# Explore the material
1. In the mailing-list message on the SmallVector::insert() fix, what is the number of the PR that David Blaikie says he filed?
2. Check each statement against the mailing-list message on the SmallVector::insert() fix, replying yes or no and quoting the words that decide it: (a) the libc++ data structure called __split_buffer lets the data start in the middle of the buffer; (b) std::vector has a smaller audience pounding on it than llvm::SmallVector does; (c) step 2 of the numbered list is to copy the new element into place.

SmallVector::insert() fix

David Blaikie dblaikie at gmail.com
Fri Jun 7 10:11:02 PDT 2013


On Fri, Jun 7, 2013 at 10:06 AM, Howard Hinnant <hhinnant at apple.com> wrote:
> At what point does it make more sense to just use std::vector with a stack-based allocator?  You get the same speed, and the only bugs you have to worry about are in the allocator.  std::vector is pounded on by a far bigger audience than llvm::SmallVector is.

I'm generally in favor of this - hadn't really occurred to me until
you said it, though.

>  Using C++11 template aliases you could even implement llvm::SmallVector<T, N> as a std::vector<T, llvm::stack_allocator<T, N>>

This would be slightly problematic - is there anything we could do for
C++98 compatibility that would keep the terse naming we already have?

>
> Fwiw, David's 4 step recipe below is correct and is what the libc++ std::vector does.  To do this in an exception-safe manner (I know, llvm doesn't care about exceptions), the libc++ uses another data structure I call __split_buffer which allows the data to start in the middle of the buffer.  And when the data starts at the beginning of a __split_buffer, vector and __split_buffer can transfer data buffers among one another.  I.e. (1) constructs a __split_buffer with the proper capacity, (2) copies into the middle of the __split_buffer, (4) copies beyond this point into the __split_buffer, and when (3) finishes, the __split_buffer has data starting at the beginning of its buffer.
>
> Howard
>
> On Jun 7, 2013, at 12:46 PM, David Blaikie <dblaikie at gmail.com> wrote:
>
>> Bumping again - since someone just worked around this bug in a
>> SmallVector usage & I filed PR16253 which this patch aims to address.
>>
>> Off-hand it seems like recording the pointer index, growing the store,
>> then copying the element isn't the ideal solution (for one, it doesn't
>> work for indirect situations - imagine, say, a non-move-aware tree
>> structure & you have a SmallVector of tree nodes you are inserting a
>> lower branch into a higher one - you may still invalidate the branch
>> you're on even though it's not a direct member of the SmallVector
>> you're inserting into). What we should be doing is breaking out the
>> resize operation into smaller functions ((optionally) allocate the
>> necessary space, copy elements in a range, etc) and using those to
>> implement:
>>
>> 1) reserve space, but don't copy or invalidate the old buffer
>> 2) copy the new element into place
>> 3) copy (or move) the elements preceding the insertion point
>> 4) copy (or move) the elements proceeding the insertion point
>>
>> On Mon, Apr 29, 2013 at 8:30 AM, Jean-Luc Duprat <jduprat at apple.com> wrote:
>>> Thanks David.

# Supplied data
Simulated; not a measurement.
{"formula": "Na2SrGeS4", "space_group": "R3c", "property": "the band gap in LAK, TASK, mTASK or HLE17, semilocal stand-ins for a hybrid", "method": {"name": "a meta-GGA made for gaps, starting from the crystal as relaxed in r²SCAN", "program": "VASP 6.6.1", "settings": {"functional": "mTASK"}, "run_in": "mTASK", "in_general": "Each meta-GGA is self-consistent on the ground state's structure and magnetic order, without spin–orbit coupling. Against measured gaps, our mean signed errors for s–p semiconductors and for insulators over 4.5 eV were: TASK +0.1 and −0.5 eV, mTASK +0.4 and +0.5, LAK −0.2 and −2.4, HLE17 −0.3 and −1.7, and r²SCAN −0.6 and −2.5. All were low for oxides with empty d shells, and TASK averaged −0.7 in oxides and fluorides. VASP gives the levels, and our own scripts find the band edges. Any check in GPAW calls Libxc through a wrapper of our own for LAK and HLE17, and makes some of its PAW files afresh.", "caveats": ["Where Na or a heavier alkali is a main cation, and any other metal is Bi or of groups 1 and 2, mTASK can make a gap far too wide."]}, "notes": ["Where Na or a heavier alkali is a main cation, and any other metal is Bi or of groups 1 and 2, mTASK can make a gap far too wide. TASK gives CsK₂Sb 2.9 eV, and mTASK 3.4, for a measured 1.2 (as quoted by Aryal et al., 2025). In our 19 such crystals to which r²SCAN gives under 3.5 eV, TASK lay 1.1 eV over HSE06 on average, though HSE06 may itself be too low."], "values": {"band_gap_in_mTASK_in_eV": 4.35, "excess_of_the_least_direct_gap_over_the_band_gap_in_mTASK_in_eV": 0.05}, "structure": {"cell": {"a": 23.673, "c": 6.948}, "sites": [["Na", "18b", 0.0064, 0.4648, 0], ["Na", "18b", 0.0673, 0.358, 0.8134], ["Sr", "18b", 0.145, 0.0103, 0.2739], ["Ge", "18b", -0.0003, 0.191, 0.7778], ["S", "18b", 0.002, 0.2532, 0.5322], ["S", "18b", 0.0082, 0.1064, 0.6821], ["S", "18b", 0.0741, 0.2534, 0.9915], ["S", "18b", 0.1852, 0.4258, 0.6112]], "relaxed_in": "r²SCAN", "starting_structure": "a measured one from the Crystallography Open Database"}, "notes_on_the_results": {"notes": ["Band gap in mTASK, by VASP, on the structure that r²SCAN gave: 4.35 eV, indirect, from Γ to a point near k = (1, 0, 0.08). The least direct gap is 4.39 eV, at a point near k = (1, 0, 0.08). Here k is in the reciprocal axes of the conventional cell.", "Band gap in r²SCAN itself, by our DFT code in the ground state: 3.18 eV, direct, at Γ."]}, "run_times": {"this_calculation": ["VASP, mTASK ground state and band-edge search (48 atoms, 8 k-points): 55 min on 16 vCPUs (AMD EPYC)."]}}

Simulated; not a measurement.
{"formula": "Sc7Te", "space_group": "Cmcm", "property": "surface energy and work function", "of": {"face": "(0 1 0)", "termination": "2 Sc, with Sc at 0.95 Å beneath it as cut"}, "method": {"name": "r²SCAN on a slab", "program": "dft", "known_error": "In our r²SCAN tests on four faces of Fe and Ni, work functions were 0.25 to 1.0 eV too low, and Fe's mean surface energy matched measurement; other magnets' are untested."}, "notes": ["The slab was started in the crystal's magnetic order, and no other was tried at the face.", "The surface stress is rough: in our test on one face of a metal, it went from 0.8 to 1.9 N/m with the mesh and the thickness.", "The cut isn't flat, but goes round some atoms.", "The cut breaks 26.7 Sc–Sc (3.24 to 3.36 Å) and 11.8 Sc–Te (3.04 to 3.05 Å) bonds per nm², for the two new faces together.", "The slab is bare and stoichiometric. A learned potential (PET-OMat) chose its cut and starting positions, from which r²SCAN relaxed it. A reconstruction may have been missed, and no other thickness was tried.", "The values leave out spin–orbit coupling."], "caution": "The crystal's structure or ground state is in some doubt; see the notes after the results.", "structure": {"cell": {"a": 3.613, "b": 11.558, "c": 18.695}, "sites": [["Sc", "4c", 0, 0.0636, 0.25], ["Sc", "8f", 0, 0.1436, 0.0137], ["Sc", "8f", 0, 0.2539, 0.6447], ["Sc", "8f", 0, 0.4812, 0.1076], ["Te", "4c", 0, 0.3526, 0.25]], "relaxed_in": "r²SCAN", "starting_structure": "a guess, made by putting other elements into another crystal's structure, and relaxing or resizing it with learned potentials", "slab": {"atoms": 32, "thickness_A": 11.6, "surface_cell": {"a": 3.61, "b": 18.7, "gamma": 90.0}}}, "values": {"surface_energy_J_per_m2": 1.17, "work_function_eV": 3.31, "tensile_surface_stress_averaged_over_directions_N_per_m": 0.6, "outer_atoms_move_out_from_slab_middle_A": {"Sc": -0.04}}, "ground_state": {"method": "r²SCAN", "program": "dft", "energy_above_hull_meV_per_atom": 22, "magnetic_order": "antiferromagnetic", "kind_of_order_is_decided_in_this_method": false}, "notes_on_the_results": {"notes": ["Another cut of this face gives 1.23 J/m².", "The remaining notes are on the crystal's structure and ground state.", "The magnetic order is undecided, since the lowest states are too close to rank with confidence. DFT often gives a metal weak moments that the real one lacks, so this one's may not be real."]}, "run_times": {"this_property": ["The learned potential PET-OMat, first guess at the structure, which DFT may not use (32 atoms): 10 s on 4 vCPUs (AMD EPYC).", "The learned potential PET-OMat, screening and relaxations of candidate slabs, 4 runs: from 8 s (at most 120 atoms) to 3.1 min (at most 96 atoms, 7 faces) on 16 vCPUs, summing to 5.3 min.", "r²SCAN relaxation in a fixed cell, 5 runs (spin-polarised, cell with vacuum): from 2.8 min (32 atoms, 20 k-points, 5 steps) to 8.8 min (64 atoms, 10 k-points, 13 steps) on 16 vCPUs (AMD EPYC), summing to 25 min.", "r²SCAN single point, 8 runs (spin-polarised): from 2.5 min (32 atoms, 45 k-points, cell with vacuum) to 12 min (64 atoms, 30 k-points, cell with vacuum) on 16 vCPUs (AMD EPYC), summing to 40 min.", "Together these used 19 vCPU-hours.", "These runs were for 5 cuts of its faces together."]}}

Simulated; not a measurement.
{"formula": "Rb3U2NpSe6", "space_group": "C2/m", "property": "band gap", "method": {"name": "HSE06, without phonons or spin–orbit coupling", "program": "dft", "known_error": "We have no test on such magnets, and in our tests on four magnetic dioxides of actinides HSE06 missed the measured gap by 0.3 eV on average."}, "notes": ["Whether the gap is direct is judged in the zone of the magnetic cell, which is twice as large as the crystal's primitive cell and folds its bands.", "HSE06 with spin–orbit coupling isn't set up here for magnets.", "Spin–orbit coupling, which is left out, splits a partly filled f shell, and may change this gap markedly.", "The remaining notes are on the crystal's structure and ground state.", "A partly filled 5f shell has several states in r²SCAN, and a calculation can end in one that is up to 0.1 eV per atom above the lowest, with another gap and another ranking of the magnetic orders.", "The ground state's moments on uranium and neptunium are the spins alone, without the orbital moments that spin–orbit coupling brings. The real moments on uranium and neptunium, and their order, may be quite different, or they may vanish.", "r²SCAN puts the filled 5f levels of uranium and neptunium too high and the empty ones too low, so the real gap may be much wider than r²SCAN's.", "The ground state's band edges weren't searched for again with spin–orbit coupling, so its gap with that may be too wide. The ground state's two gaps alone don't show whether spin–orbit coupling has inverted the bands.", "r²SCAN+rVV10 can choose the wrong magnetic order, or give one to a crystal that really has none."], "structure": {"cell": {"a": 7.5, "b": 12.975, "c": 8.297, "beta": 107.48}, "sites": [["Rb", "2a", 0, 0, 0], ["Rb", "4g", 0, 0.3335, 0], ["U", "4h", 0, 0.1668, 0.5], ["Np", "2d", 0, 0.5, 0.5], ["Se", "4i", 0.2338, 0, 0.7023], ["Se", "8j", 0.2344, 0.3336, 0.7026]], "relaxed_in": "r²SCAN+rVV10", "starting_structure": "a calculated one from the Alexandria database"}, "values": {"band_gap_eV": 1.18, "gap_type": "indirect, but nearly direct", "least_direct_gap_eV": 1.2, "band_gap_with_spin_orbit_eV": null}, "ground_state": {"method": "r²SCAN+rVV10", "program": "dft", "energy_above_hull_meV_per_atom": 0, "band_gap_eV": 0.37, "band_gap_with_spin_orbit_eV": 0.22, "magnetic_order": "antiferromagnetic"}, "run_times": {"this_property": ["HSE06 single point with band energies, with its SCF unconverged, 3 runs (24 atoms, 12 k-points, bands at 7 k-points, spin-polarised): 6.8 to 16 min each on 32 vCPUs (Intel Xeon), summing to 31 min.", "HSE06 single point with band energies (24 atoms, 12 k-points, bands at 7 k-points, spin-polarised): 2.1 h on 32 vCPUs (Intel Xeon).", "PBEsol+U single point, with its SCF unconverged (24 atoms, 4 k-points, spin-polarised): 11 min on 4 vCPUs (Intel Xeon).", "PBEsol+U single point, 2 runs (24 atoms, 4 k-points, spin-polarised): 32 s to 8.9 min each on 4 vCPUs (Intel Xeon).", "PBEsol+U search for the lowest filling of the orbitals (24 atoms, 4 k-points, spin-polarised, light settings): 8.7 min on 4 vCPUs (Intel Xeon).", "Together these used 85 vCPU-hours."]}}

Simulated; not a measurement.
{"formula": "Hf4SnS8", "space_group": "R-3m", "property": "electric field gradients and quadrupole couplings", "method": {"name": "r²SCAN", "program": "dft", "known_error": "In our tests on 74 crystals, 83 quadrupole couplings of various elements lay typically 10% from the measured ones, and within 25% four times in five, though small ones can be far off."}, "notes": ["The gradients are for atoms at rest. Vzz is the tensor's principal value of largest size. A coupling is the size of eQVzz/h, for the isotope's tabulated quadrupole moment Q (Stone, IAEA, INDC(NDS)-0833, 2021). A site's number counts its element's sites in the structure's order.", "Spin–orbit coupling is left out, which can move the gradients at and beside Hf and Sn. In our tests it moved some heavy elements' by next to nothing, and Bi's in Bi₂Se₃ by over half."], "caution": "Some of these results are doubtful; see the notes after them.", "structure": {"cell": {"a": 7.2, "c": 20.687}, "sites": [["Hf", "3a", 0, 0, 0], ["Hf", "9e", 0.5, 0, 0], ["Sn", "3b", 0, 0, 0.5], ["S", "6c", 0, 0, 0.263], ["S", "18h", 0.1666, 0.8334, 0.0729]], "relaxed_in": "r²SCAN", "starting_structure": "a calculated one from the Alexandria database"}, "values": {"sites": {"Hf1": {"Vzz_1e21_V_per_m2": -4.06, "asymmetry": 0.0, "isotope": "177Hf", "quadrupole_coupling_size_MHz": 331, "highest_NQR_line_MHz": 70.9}, "Hf2": {"Vzz_1e21_V_per_m2": -7.3, "asymmetry": 0.55, "isotope": "177Hf", "quadrupole_coupling_size_MHz": 595, "highest_NQR_line_MHz": 123}, "Sn": {"Vzz_1e21_V_per_m2": -3.06, "asymmetry": 0.0}, "S1": {"Vzz_1e21_V_per_m2": -0.3, "asymmetry": 0.0, "Vzz_axis": "along c", "isotope": "33S", "quadrupole_coupling_size_MHz": 0.512, "highest_NQR_line_MHz": 0.256}, "S2": {"Vzz_1e21_V_per_m2": 4.24, "asymmetry": 0.11, "Vzz_axis": "along its bonds to Hf and Sn", "isotope": "33S", "quadrupole_coupling_size_MHz": 7.11, "highest_NQR_line_MHz": 3.56}}}, "ground_state": {"method": "r²SCAN", "program": "dft", "energy_above_hull_meV_per_atom": 108, "magnetic_order": "none"}, "notes_on_the_results": {"notes": ["At S1, a coarser mesh of k-points changes the gradient by 23%.", "By Löwdin's projections, S1's p orbital along the axis of Vzz holds 1.58 electrons, and the two across it 1.53 each on average; S2's p orbital along the axis of Vzz holds 1.48 electrons, and the two across it 1.58 each on average. These counts move charge from anions to cations, so they compare only between sites with like neighbours, and to about 0.03 electron. In our tests an imbalance of under 0.2 electron followed the gradient poorly.", "At Hf1, Hf2 and Sn, a coarser mesh of k-points may change the gradient by up to a quarter, or by 0.04 × 10²¹ V/m² where it is small."]}, "run_times": {"this_property": ["r²SCAN single point with electric field gradients (13 atoms, 675 k-points): 13 s on 16 vCPUs (AMD EPYC).", "r²SCAN single point with electric field gradients (13 atoms, 7×7×7 k-mesh): 26 s on 4 vCPUs (AMD EPYC).", "r²SCAN single point (13 atoms, 7×7×7 k-mesh): 37 s on 4 vCPUs (AMD EPYC).", "Together these used 7.7 vCPU-minutes."]}}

# Answers to the exercise
1. PR16253

2. (a) Yes: "allows the data to start in the middle of the buffer". (b) No: "std::vector is pounded on by a far bigger audience than llvm::SmallVector is". (c) Yes: "2) copy the new element into place".